A few days ago, Michael Hennessy, made a very public commitment to the Paulists. Michael was the entire novice class in the fall of 2012. Evan had a chance to get to know him last summer at the 2012 Paulist Plunge. At a July 27, 2013 Mass at St. Paul’s College in Washington, DC, Michael made his first promise to the Paulists.
The idea of a “first promise” might sound a little strange — particularly to those who are more familiar with the idea of religious vows. The Wikipedia entry on the Paulists explains:
The Paulists are a Society of Apostolic Life, meaning they do not take the traditional vows of consecrated life; rather, by means of promises they are supposed to pursue their mission through living in community and developing holiness in their lives.
A better explanation shows up on the St. Paul the Apostle Catholic Community (Los Angeles) web page:
As a fully approved congregation in the Catholic Church, the Church looks on the Paulist Community in a very particular way. We belong to a group of congregations called societies of the apostolic life. Only 15 religious congregations have that status today. These communities do not take the three traditional vows that characterize consecrated life, but instead concentrate on their mission. The Church sees three dimensions to a society of the apostolic life.
- Our primary purpose is our mission
- We accomplish our mission through living in community
- We seek holiness through living our mission and common life
The Paulists, therefore, are not like Benedictines or Dominicans or other great Orders whose lives are grounded in the three vows. Rather than taking vows, we take a promise to obey our Paulist Constitution that lays out our mission, our pursuit of holiness, and our living simply, obediently and chastely. Fr. Hecker and the other early Paulist founders felt that taking a promise reflected more directly the way things are done in North American society.
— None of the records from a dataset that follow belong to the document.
# A fitted model's guesses for known or invented materials

Compound, Functional, Interface energy [J m⁻²]
CdZnTe₂(110) contacted by Pt₃Sn, ML-DFT (r2SCAN), 0.67
ScPt3 on Si(001), ML-DFT (r2SCAN), -0.16
AlN(101̄0) contacted by NbPt₂, ML-DFT (r2SCAN), 2.43
c-BN(110) contacted by Nb₃Os, ML-DFT (r2SCAN), 3.65
AlGaAs₂(001) contacted by Ag₃Sn, ML-DFT (r2SCAN), 0.72
H-terminated diamond(111) contacted by Yb, ML-DFT (r2SCAN), -0.12
SiGe(100) contacted by ScB₂, ML-DFT (r2SCAN), 1.34
BAs(001) contacted by PdZn, ML-DFT (r2SCAN), 0.97
Nb3Pt on diamond(110), ML-DFT (r2SCAN), 3.59
β-Ga₂O₃(100) contacted by GdSi₂, ML-DFT (r2SCAN), -2.85
In₂AsP(110) contacted by Pd₂Ge, ML-DFT (r2SCAN), 0.68
Y2In on Ge(110), ML-DFT (r2SCAN), -1.39
diamond(111) contacted by ZrRh₃, ML-DFT (r2SCAN), 3.31
Si(100) contacted by Ti₃Sb, ML-DFT (r2SCAN), 0.22
4H-SiC(0001) contacted by Re, ML-DFT (r2SCAN), 1.90
SiGe(100) contacted by ZrB₁₂, ML-DFT (r2SCAN), 1.44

Machine-learning estimates:

Formula	Space group	Method	Surface energy σ [J m-2]
cubic Lu<sub>2</sub>RhIr(111) surface	Fm-3m	ML-r²SCAN	1.9
hexagonal Zr<sub>3</sub>TlC<sub>2</sub>(10-10) surface	P6<sub>3</sub>/mmc	ML-r²SCAN	1.9
hexagonal GaBe<sub>2</sub>(10-11) surface	P6/mmm	ML-GGA-PBEsol	1.0
tetragonal Sc<sub>5</sub>Si<sub>4</sub>(100) surface	P4<sub>1</sub>2<sub>1</sub>2	ML-r²SCAN	1.5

Surrogate-model predictions for real and hypothetical materials.

Compound, Symmetry, Case, Method, Remark, Result
ordered Ba₁.₅Ca₀.₅GeO₄, P3̄m1, -, ML-r2SCAN, -, hole mass 5.1 m_e
Y₆PdSb₂, P6̄2m, "Vac_Sb migration, path: the easiest", ML-r2SCAN+rVV10 on a learned potential's paths, -, migration barrier 1.84 eV
amorphous Fe74Ta16Cu5Zr5, -, -, ML-r2SCAN, a learned potential made the glass, density 9.72 g/cm³
crystalline NbW/HfSiO₄, -, -, ML-r2SCAN, a learned potential made the glass; this method failed a lab check, effective work function 4.19 eV
ordered Rb₁.₅Na₀.₅TeO₃, P3̄m1, -, ML-r2SCAN, -, hole mass 5.0 m_e
"glassy Ge–Si–S (26 at.% Ge, 17 at.% Si and 57 at.% S)", -, -, ML-r2SCAN+D3, a learned potential made the glass, estimated gap without tail states 2.18 eV
Fm3̄m SrO(100) covered by Pm3̄n W(110), -, -, ML-r2SCAN+rVV10, this method failed a lab check, work of separation 1.72 J/m²
CaRuSi3, I4mm, -, ML-r2SCAN, -, formation energy -0.49 eV/atom
MgRuTeO₆, Pnn2, -, ML-r2SCAN, -, formation energy -1.54 eV/atom
Rb₂K₂TiO₄, C2/m, temperature: 300, ML-r2SCAN, -, mean lattice thermal conductivity with one isotope of each element at 300 K by the Boltzmann equation in r2SCAN 0.96 W/(m K)
"glassy Si–As–S (6 at.% Si, 17 at.% As and 77 at.% S)", -, -, an ML model of a learned potential, -, density 2.30 g/cm³
Nb₅C₆, P6₃/mcm, "Vac_C migration, path: the easiest", ML-r2SCAN on a learned potential's paths, -, migration barrier 2.76 eV
Rb₃PrV₂O₈, P3̄m1, -, ML-r2SCAN, -, electronic permittivity 3.12
NbYSe₅ bilayer, -, -, ML-r2SCAN+rVV10, this method failed a lab check, work of separation 0.358 J/m²
LaMg₁₀P₄W, Immm, (101)-oriented surface, ML-r2SCAN, -, work function 3.14 eV
ordered Ga₀.₇₅Al₀.₂₅P, I4̄2m, Mg incorporated on the Ga sublattice (Mg_Ga), ML-HSE06, further charges may be stable, transition level above valence band (+1/0) 0.01 eV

Like a vow, the promises are an important step in the formation of a Paulist. By making the first promises, Michael Hennessy has stepped away from the title of Novice and is officially a member of the Paulist community and a seminarian. At various stages of their formation, the seminarians make additional promises until they reach the final promise which is the penultimate step before ordination.
Each of these promises — as momentous as they are — is but a milestone on the journey toward God. All of us are on that same journey and we each have our own milestones. For me, one of those milestones was Evan’s revelation that he felt called to the priesthood. Certainly it was an important part of his journey, but more than that, it caused me to reflect on my own faith — on the promises that I had made at my Confirmation. Had I lived up to them? Could I do better? What role was God expecting me to play in my son’s lives now that they had become adults?
Honestly, I don’t have all of the answers to those questions; I’m not certain I even have complete answers to any of them. What I can say is that the very act of seriously asking those questions has deepened my faith and brought me closer to God. I expect that the promises the Paulists make do much the same for them.